Let’s start with Dickens. Brilliant man, truly, but he can be uneven--after all, he wrote a heck of a lot. Many high schools shove Great Expectations down their students’ throats, (I did it to my son—sorry, sweetie!) probably because it’s a coming of age novel and relatively short (for Dickens.) The problem is that while the first hundred pages are great and the last hundred pages are exciting, the middle two hundred can drag like a dying horse hauling a comatose Godzilla. The most accessible Dickens novel, hands down, is A Christmas Carol. Yes, everyone has seen a trillion versions of it, but the real thing is funny, lively, and contains both fabulous character sketches and brilliant descriptions. And did I mention it’s short? This is the Dickens teenagers should cut their teeth on. Once you have that under your belt (and let’s say you’re over 25), you could try A Tale of Two Cities (I love Sydney Carton, a sarcastic 20th century type of guy trapped in the 18th) or, my absolute favorite, Bleak House. (The worst thing about this book is its title. Trust me.) I advise waiting to read Bleak House until you’re 35, though. When you’re done with the book, watch the 2005 BBC version. Fabulous.
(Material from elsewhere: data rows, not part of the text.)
| Formula | Space group | System | Method | Remark | Result | measured |
|---|---|---|---|---|---|---|
| C₂₆H₂₈N₄O₂ | P2₁/c | at p = 1 GPa | HSE06+D3(BJ) | - | calculated E_g 2.7 eV | - |
| Cl4 I2 Ni1 V1 | C2/m | - | DFT-LDA | - | calculated E_g 0.0 eV | - |
| C₁₀H₈Br₂F₂Sb₂Pt | P1̄ | - | rVV10 | - | volume 14 Å³ per atom | - |
| Au1 Cl3 | P2₁/c | - | HSE06+D3 | - | length of lattice vector a 6.716 angstrom; b-axis lattice constant 11.23 angstrom; unit-cell edge length c 6.657 angstrom; volumetric mass density 4.420 g/cc; nearest-neighbor distance averaged over all atoms 2.267 angstrom; ∠(a, c) of the conventional cell 114.8 ° | a = 6.57, b = 11.04, c = 6.44 Å (X-ray cell quoted from Acta Cryst. 11, on the paper's own axes), density = 4.7 g/cm³ |
| Cu3AgCd2Si2O4Te4 | C2 | - | r2SCAN meta-GGA | - | hole effective mass m_h* harmonically averaged over directions 0.900 mₑ | - |
| Br4 Cl2 Ge3 | P3̄m1 | - | r2SCAN+rVV10 | - | volume 28 Å³ per atom | - |
| Ca2 Ni1 O6 Pt1 | P3̄m1 | - | PBEsol+DMFT | - | highest long-lived on-site d-electron moment in the paramagnetic (PM) phase 0.056 μB; maximum instantaneous local moment of a d shell 1.176 μB | - |
| Al1 B2 N2 P1 | P3m1 | at p = 4 GPa | HSE06 hybrid DFT | - | calculated E_g 0.9 eV | - |
| Cd2 Hg1 Te3 | Imm2 | - | DFT-LDA | doubtful: the gap is so narrow that the bands may be crossed or inverted | calculated direct band gap 0.039 eV | - |
| Cd5Cu | P4/mmm | - | DFT (PBEsol) | - | frequency of the lowest Γ-point optical mode (negative values denote imaginary frequencies) 26.23 1/cm | - |
| Cu1 Ni5 Sb2 | R3m | R3m ordered phase, 25% dissimilar pairs | r2SCAN meta-GGA | - | volumetric mass density 9.153 g/cc; nearest-neighbor distance averaged over all atoms 2.474 angstrom; length of lattice vector a 4.065 angstrom; unit-cell edge length c 45.67 angstrom | - |
| Zr6TiV3Ag2 | I4mm | - | r2SCAN meta-GGA | doubtful | E_form 0.0 eV atom⁻¹ | - |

Computed values

Task: estimate the r2SCAN meta-GGA result for Chevrel-phase DyMo₆Se₈.
Answer: volume 20.5 Å^3/atom

Q: What does r2SCAN meta-GGA give for La2PdGa2 [C2/m]?
A: The volume is 23.5 Å^3/atom.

crystal, case, theory, remark, segregation energy from its most stable site in bulk Mo (negative if bound) (most stable site) [eV]
Ta at the Σ3 (111)[1-10] STGB in bcc Mo, 1.45 solutes per nm² of boundary, RPBE, the same calculation in r2SCAN missed its lab check; the solute's site lies off the boundary plane, 0.03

Calculated properties

## yttrium gallium garnet (Y₃Ga₅O₁₂), Oᵢ center
r2SCAN with HSE06 band edges results
remark: further charges may be stable
emission FWHM at 300 K for hole capture in charge state -2: 0.73 eV

## BeAl₂SiN₄ (I4̄2m), Li_{Be} center
DD-RSH-CAM results
remark: further charges may be stable
(0/-) level relative to the valence band maximum: 1.62 eV
(0/-) level's depth below the conduction band minimum: 4.04 eV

Al2InGa3As6 (Cm) / DFT (r2SCAN) / average volume per atom 24 Å³/atom
ordered In₀.₅Ga₀.₅Sb₀.₅As₀.₅ (P3m1, No. 156), Se at the Sb position, 25% Se substitution / DFT (r2SCAN) / density of states N(E) averaged over approximately E_F ± 0.4 eV 0.191 states/eV per atom
Fe, (001)-cut slab, thickness ≈ 14 Å / DFT (PBEsol) (remark: doubtful) / unit-cell parameter a 2.406 Å / mean NN distance 2.406 Å / thickness between the outermost atoms 12.65 Å
ordered W₀.₅Mo₀.₅SSe (P3m1, No. 156) / HSEsol / theoretical width of the largest electronic gap close to E_F 1.190 eV / theoretical energy gap between occupied and unoccupied states 1.190 eV [expt.: W0.5Mo0.5SSe (alloy, P63/mmc): optical gap = 1.74 eV (nanostructure, UV-Vis absorbance)]
tetragonal rutile SnO₂ / DFT (PBEsol) / average volume per atom 12 Å³/atom [expt.: volume = 11.91 Å³/atom (diffraction)]
ZnGeCSe(11-20) surface (R3m, No. 160), slab thickness = 7.1 Å / PET-OMAD-S (machine-learned potential) / γ_surf 0.7 J m⁻²
InAlO₃ (R3m, No. 160) / PBE0+D3(BJ) / theoretical width of the largest electronic gap close to E_F 4.381 eV / theoretical energy gap between occupied and unoccupied states 4.381 eV
WMo₂S₃Se₃ (Cm, No. 8) / PBE+D3(BJ) (remark: doubtful) / electron effective mass 0.60 m_0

First-principles data

Compound; Symmetry; Case; Functional; Remark; Formation energy [eV]
Ni3 Pt1 Si4; Pmc2_1; neutral Pt interstitial (Pt_i), 32-atom cell, from the pure elements; DFT (r2SCAN); doubtful: it includes the strain energy of another functional's geometry; 0.04
Hf1 O8 Ti1 Zr2; Cmm2; neutral O monovacancy (V_O) (site 4 of 4), 24-atom cell, from the pure elements; DFT (PBEsol); -; 6.40
C2 Si1 Ti1; P3m1; neutral C-on-Si antisite (C_Si) (site 2 of 4), 48-atom cell, from the pure elements; DFT (PBE); -; 4.15
Ge1 Si7 Ti4; C2; neutral Ge-on-Si antisite (Ge_Si) (site 4 of 5), 24-atom cell, from the pure elements; MACE-MPA-0 (machine-learned potential); -; 0.37
Ge3 O8 Si1; P2/m; neutral Ge monovacancy (V_Ge) (site 1 of 2), 48-atom cell, from the pure elements; PET-OMat-S (machine-learned potential); -; 10.88
Al2 As1 In2 P3; Amm2; neutral Al monovacancy (V_Al) (next to 2 As and 2 P), 32-atom cell, from the pure elements; MACE-MPA-0 (machine-learned potential); -; 3.40
Cd1 Mg1 O6 Zn4; P3m1; neutral Zn monovacancy (V_Zn) (site 3 of 4), 36-atom cell, from the pure elements; MACE-MPA-0 (machine-learned potential); -; 4.29
Ga1 In1 Sb2; P3m1; neutral In-on-Ga antisite (In_Ga), 36-atom cell, from the pure elements; PET-OMat-S (machine-learned potential); -; -0.02
3R-ZnIn2S4; -; neutral Zn-on-In antisite (Zn_In) (4-fold site), 28-atom cell, from the pure elements; rev-vdW-DF2; -; -0.08
As1 In6 P3 Sb2; P3m1; neutral Sb-on-In antisite (Sb_In) (site 6 of 6), 36-atom cell, from the pure elements; SevenNet-0 (machine-learned potential); -; 0.91
Al1 C3 Hf2 W2; P-3m1; neutral Al monovacancy (V_Al), 48-atom cell, from the pure elements; SevenNet-0 (machine-learned potential); -; 1.91
Ge1 O8 Si2 Sn1; Imm2; neutral interstitial H atom (H_i), 36-atom cell, from the pure elements; MACE-MPA-0 (machine-learned potential); -; 0.47
Ge1 Se1 Sn1 Te1; Pm; neutral Se monovacancy (V_Se) (next to 3 Ge), 32-atom cell, from the pure elements; r2SCAN+rVV10; -; 2.33
2H-WSe2; P63/mmc; neutral Se vacancy, 24-atom cell, W-rich; PBE+D3(BJ); -; 2.38
IrCoSi4; R-3m; neutral Si vacancy (10-fold site), 24-atom cell, from the pure elements; DFT (PBE); doubtful: it includes the strain energy of another functional's geometry; 2.30
ZnAl2O4 spinel; Fd-3m; neutral H interstitial, 28-atom cell, from the pure elements; DFT-LDA; doubtful: it includes the strain energy of another functional's geometry; 2.41
Ba2 O6 Sn1 Ti1; Amm2; neutral Ba monovacancy (V_Ba), 30-atom cell, from the pure elements; SevenNet-l3i5 (machine-learned potential); -; 8.33
S1 Se3 Sr4; Pm-3m; neutral S monovacancy (V_S), 32-atom cell, from the pure elements; revPBE+D3(BJ); -; 5.40
Ge1 Sb4 Te4; P-3m1; neutral Sb-on-Ge antisite (Sb_Ge), 36-atom cell, from the pure elements; PET-OMat-S (machine-learned potential); -; 0.31
Mo1 S8 W3; Pmm2; neutral S monovacancy (V_S) (site 3 of 4), 24-atom cell, from the pure elements; PBE+D3(BJ); -; 3.45
Co1 Ni2 Si6; P-3m1; neutral Si monovacancy (V_Si) (next to 4 Ni), 36-atom cell, from the pure elements; MACE-MPA-0 (machine-learned potential); -; 0.84
C2 Hf2 N3 Ti3; R3m; neutral C monovacancy (V_C) (next to 3 Hf and 3 Ti), 40-atom cell, from the pure elements; LAK; doubtful: it includes the strain energy of another functional's geometry; 1.77
ZrTiN2; C2/m; neutral Ti vacancy (site 2 of 2), 24-atom cell, from the pure elements; DFT (PBEsol); -; 3.45
Al5 As2 P1 Sb2; Cm; neutral As-on-Al antisite (As_Al) (next to 3 As and 1 Sb), 30-atom cell, from the pure elements; PET-OMAD-S (machine-learned potential); -; 1.86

We’ll move on to Austen. In my opinion, her most accessible book is easily Pride and Prejudice. While I enjoy and admire all six of Austen’s complete novels, this is the one I can reread every few years, each time smiling at the humor and savoring her incredible turn of phrase. Teen girls who are big readers will lap up this one from age 14 on. The rest of the world might want to wait until age 28 or so.
There are, of course, scores of 19th century literary possibilities. I’m a fan of Trollope’s Palliser series (for ages 30+, unless you just love Victorian literature.) I thought Vanity Fair readable enough, and The Woman in White a pretty good mystery. The Adventures of Sherlock Holmes I have read every dozen years, starting at age 12. Moby Dick and The Scarlet Letter left me cold, but The House of Seven Gables was interesting, the brooding gothic of Jane Eyre holds up pretty well (keep reading at least until you get to the fire part—it’s worth it) and Melville’s novella, Bartleby, The Scrivener, is nothing short of astonishing. After you’ve dipped your toes into Victorian literary waters and you’re ready for a longer swim, it’s time to tackle the big kahunas. There are reasons why Anna Karenina (better than War and Peace) and Les Miserables are classics. Get into their rhythm and swing and you will find two stories that echo and reverberate across the centuries. I think they are best appreciated after age 28—maybe even later. Following these, if you’re a true Victorian nut and the thought of a sentence lasting half a page thrills you, it’s time to talk Henry James. But inflict the guy on17 year olds? How cruel can you be?
What is your favorite piece of 19th century literature, and at what age should it be read?